See CAA’s guidelines to comply with law

Gov. Gavin Newsom on Tuesday signed Assembly Bill 1482, landmark legislation that will place an annual cap on rent increases and create new standards for evictions across California.

The signing of AB 1482, officially the Tenant Protection Act of 2019, marks the most significant policy change for California’s rental housing owners and tenants in a quarter century.

The bill, which comes from Assemblyman David Chiu, D-San Francisco, will limit annual rent increases at 5% plus the rate of inflation — which at present comes to about 8% — for much of the state’s multifamily housing stock. The bill also will apply “just cause” eviction policies to qualified housing across California.

When the law takes effect Jan. 1, California will become the second state in the nation to pass a statewide rent cap. Oregon passed a similar law earlier this year.

AB 1482 will remain in effect until 2030 and will affect an estimated 2.4 million apartments.

Gov.
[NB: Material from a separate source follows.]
dissociation of adsorbed CH2NH into adsorbed CH2 and NH on Si-terminated ZrSi2(021) (lattice parameters c < a < b); RPBE//rev-vdW-DF2; Ea from the adsorbed reactant: 0.95 eV; energy of the activated complex relative to the reactant in the gas phase: -0.21 eV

Computed values

We ran r2SCAN+rVV10 on single-layer NbOI2 with the NbOI2 structure (at +2% strain along the metal-oxygen chain axis with the other axis held, uniform polarization reversal at fixed lattice, s is the path length over all atoms) (remark: not checked against measurements) and found that its polar displacement of the metals along the metal-oxygen chain axis at s = 0.06 Å is 0.17 Å, its polar displacement of the metals along the metal-oxygen chain axis at s = 0.12 Å is 0.14 Å, its polar displacement of the metals along the metal-oxygen chain axis at s = 0.2 Å is 0.09 Å, its polar displacement of the metals along the metal-oxygen chain axis at s = 0.3 Å is 0.02 Å and its polar displacement of the metals along the metal-oxygen chain axis at s = 0.38 Å is 0.00 Å.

Gavin Newsom

It accounts for the most sweeping policy change for California’s rental housing industry since 1995, when the Costa-Hawkins Rental Housing Act stopped cities and counties from imposing extreme forms of rent control at the local level.  

With AB 1482 on the books, rent control in California will come in two flavors – the statewide rent cap under AB 1482, and locally administered rent control laws regulated under Costa-Hawkins.

For the most part, AB 1482’s rent cap will affect properties that are 15 years of age or older, contain two units or more, and are not already subject to local rent control ordinances under Costa-Hawkins.

AB 1482 will exempt single-family homes, townhouses and condos, except when owned by corporations or Real Estate Investment Trusts. It also will exempt duplexes when one unit is occupied by the owner.

Local rent control laws will carry on as usual, without interference from AB 1482, and Costa-Hawkins will continue to limit their application to apartments built before 1995 or an earlier date in some cities.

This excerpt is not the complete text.